_About this task:_
Each line containing the word "mean" must be copied from the material below.

BEGIN Given data

optB88-vdW gives Ca1 Ir1 Rh1 in Imma (remark: doubtful: it includes the strain energy of another functional's geometry) a formation energy of -0.55 eV/atom.
GFN1-xTB (tight binding) gives paraguanajuatite (dibismuth triselenide) (-1.5% uniaxial strain along [0001]) a volume of 25.5 Å³/atom. Experiment gives unstrained Bi2Se3 (R-3m) a volume of 28.38 Å³/atom (diffraction).
PET-OMat-S (machine-learned potential) gives Ga1 In1 N6 Sc4 in Cm a volume of 13.6 Å³/atom.
PET-OMat-S (machine-learned potential) predicts that Mn1 V2 in I4/mmm (-1% biaxial strain in the (110) plane) has an energy relative to the unstrained cell of 2.534 meV/atom and a mean in-plane stress, positive in tension of -3.319 GPa.
DFT-HSE06 gives C1 Si3 Sn2 in Imm2 a theoretical band gap of 0.00 eV.
r²SCAN+rVV10 gives InGeCrF6 in P3 (+1.5% uniaxial strain along [11-20]) (remark: doubtful) a lowest optical phonon at the zone centre (negative if imaginary) of 56.18 cm⁻¹.
DFT-r2SCAN predicts that Al4 N3 P1 in P3m1 (remark: without LO-TO splitting) has a highest zone-center phonon of 780 cm-1.
PET-OMat-S (machine-learned potential) predicts that Pt1 S7 Se1 Sn3 in R3m has a bulk modulus of 40 GPa.
HSE06+D3 gives As2 S2 Se1 in R-3m (on the lattice of Sb2S2Se) a theoretical smallest direct gap of 1.272 eV.
CHGNet 0.3.0 (machine-learned potential) predicts that tungsten diarsenide in C2/m (-1% biaxial strain in the (001) plane) (remark: without LO-TO splitting) has a highest zone-center phonon of 233 cm-1.
N12 gives Cu2 Ge1 Sr1 in R-3m (remark: without LO-TO splitting) a highest zone-center phonon of 224 cm-1.
PET-OMAD-S (machine-learned potential) gives Hf1 Si6 Ta1 Ti1 in P2 a bulk modulus of 150 GPa.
We ran MS1 on Nb2RuNiSn2 (I-42d) (remark: doubtful: it includes the strain energy of another functional's geometry) and found that its energy of formation is -0.37 eV per atom.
Experiment gives undoped SrTiO3 (Pm-3m) a band gap of 3.24 eV (powder, diffuse reflectance). DFT-r2SCAN gives Re substituting for Sr in cubic SrTiO3 [Pm-3m] (1 in 8) (remark: doubtful: the cell's symmetry or starting geometry may have kept it from a lower structure) a calculated widest DOS gap near the Fermi level EF of 1.254 eV and a calculated energy gap between occupied and unoccupied states of 1.254 eV. DFT-HSE06 predicts that P_Si (site 1 of 3) in Ge7Si3 [No. 8] (1 of 9 replaced) has a calculated widest DOS gap near the Fermi level EF of 0.890 eV and a calculated energy gap between occupied and unoccupied states of 0.000 eV. mBEEF gives Mg7BeC16 [No. 8] (closely spaced dopants) a calculated widest DOS gap near the Fermi level EF of 3.065 eV and a calculated energy gap between occupied and unoccupied states of 3.065 eV. DFT-HSE06 gives In4GaAlAs6 [C222] a calculated widest DOS gap near the Fermi level EF of 0.831 eV and a calculated energy gap between occupied and unoccupied states of 0.831 eV. DFT-r2SCAN predicts that a neutral P vacancy (site 3 of 5) in In2Al3P5 [Cm] (30-atom cell) has a calculated widest DOS gap near the Fermi level EF of 0.759 eV and a calculated energy gap between occupied and unoccupied states of 0.214 eV. DD-RSH-CAM gives Ta_Nb in RbB2NbO6 [No. 31] (1 of 4 replaced) a calculated widest DOS gap near the Fermi level EF of 6.641 eV and a calculated energy gap between occupied and unoccupied states of 6.641 eV. DFT-HSE06 gives neutral V_K (site 1 of 2) in K2NaInI4 [No. 10] (supercell size: 32 atoms) a calculated widest DOS gap near the Fermi level EF of 2.279 eV, a calculated energy gap between occupied and unoccupied states of 0.729 eV, a net spin magnetization integrated over the cell of 1 μB and a maximum site-projected spin moment of 0.360 μB. Experimentally, undoped GeS2 (amorphous) has an optical gap of 3.15 eV. DD-r2SCANH predicts that Bi_Ge (site 1 of 2) in GeS2 (germanium disulphide) [No. 43] (1 of 12 replaced) has a calculated widest DOS gap near the Fermi level EF of 1.817 eV, a calculated energy gap between occupied and unoccupied states of 1.735 eV, a net spin magnetization integrated over the cell of 1 μB and a maximum site-projected spin moment of 0.261 μB. DFT-HSE06 gives neutral V_Br (14-fold site) in Cs3Li2Br5 [No. 44] (supercell size: 30 atoms) a calculated widest DOS gap near the Fermi level EF of 4.150 eV, a calculated energy gap between occupied and unoccupied states of 0.167 eV, a net spin magnetization integrated over the cell of 1 μB and a maximum site-projected spin moment of 0.045 μB. Experimentally, BaZrO3 (cubic perovskite, Pm-3m) has a band gap of 5.3 eV. DFT-PBEsol gives BaZrO3 (barium zirconium oxide) [No. 167] a calculated widest DOS gap near the Fermi level EF of 3.281 eV and a calculated energy gap between occupied and unoccupied states of 3.281 eV. HSEsol predicts that ScCu4Ga3O8 [P2/m] has a calculated widest DOS gap near the Fermi level EF of 2.519 eV and a calculated energy gap between occupied and unoccupied states of 2.519 eV. DFT (LDA) predicts that Se_S (next to 3 Bi) in Ge2Bi2S2Te3 [No. 160] (1 of 8 replaced) has a calculated widest DOS gap near the Fermi level EF of 0.373 eV and a calculated energy gap between occupied and unoccupied states of 0.373 eV.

Computed values

Formula; Space group; Case; Functional; Remark; Total energy with respect to the C2/m configuration with 47% unlike-atom pairs [meV/atom]
FeCo3Si2; C2/m; C2/m order with 41% unlike pairs; HSE06; doubtful: it includes the strain energy of another functional's geometry; 232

First-principles data

Within LDA, Zn₅S₂Se₂Te in I4̄m2 is found to have a mean electron effective mass of 0.11 m_e.

LiNaO in P4/nmm (biaxially strained by -2.4% in the (001) plane, cell otherwise fixed) was studied in PBEsol (remark: without LO-TO splitting), where its highest zone-center phonon frequency equals 616 cm-1.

END Given data

_Task answer:_
PET-OMat-S (machine-learned potential) predicts that Mn1 V2 in I4/mmm (-1% biaxial strain in the (110) plane) has an energy relative to the unstrained cell of 2.534 meV/atom and a mean in-plane stress, positive in tension of -3.319 GPa.
Within LDA, Zn₅S₂Se₂Te in I4̄m2 is found to have a mean electron effective mass of 0.11 m_e.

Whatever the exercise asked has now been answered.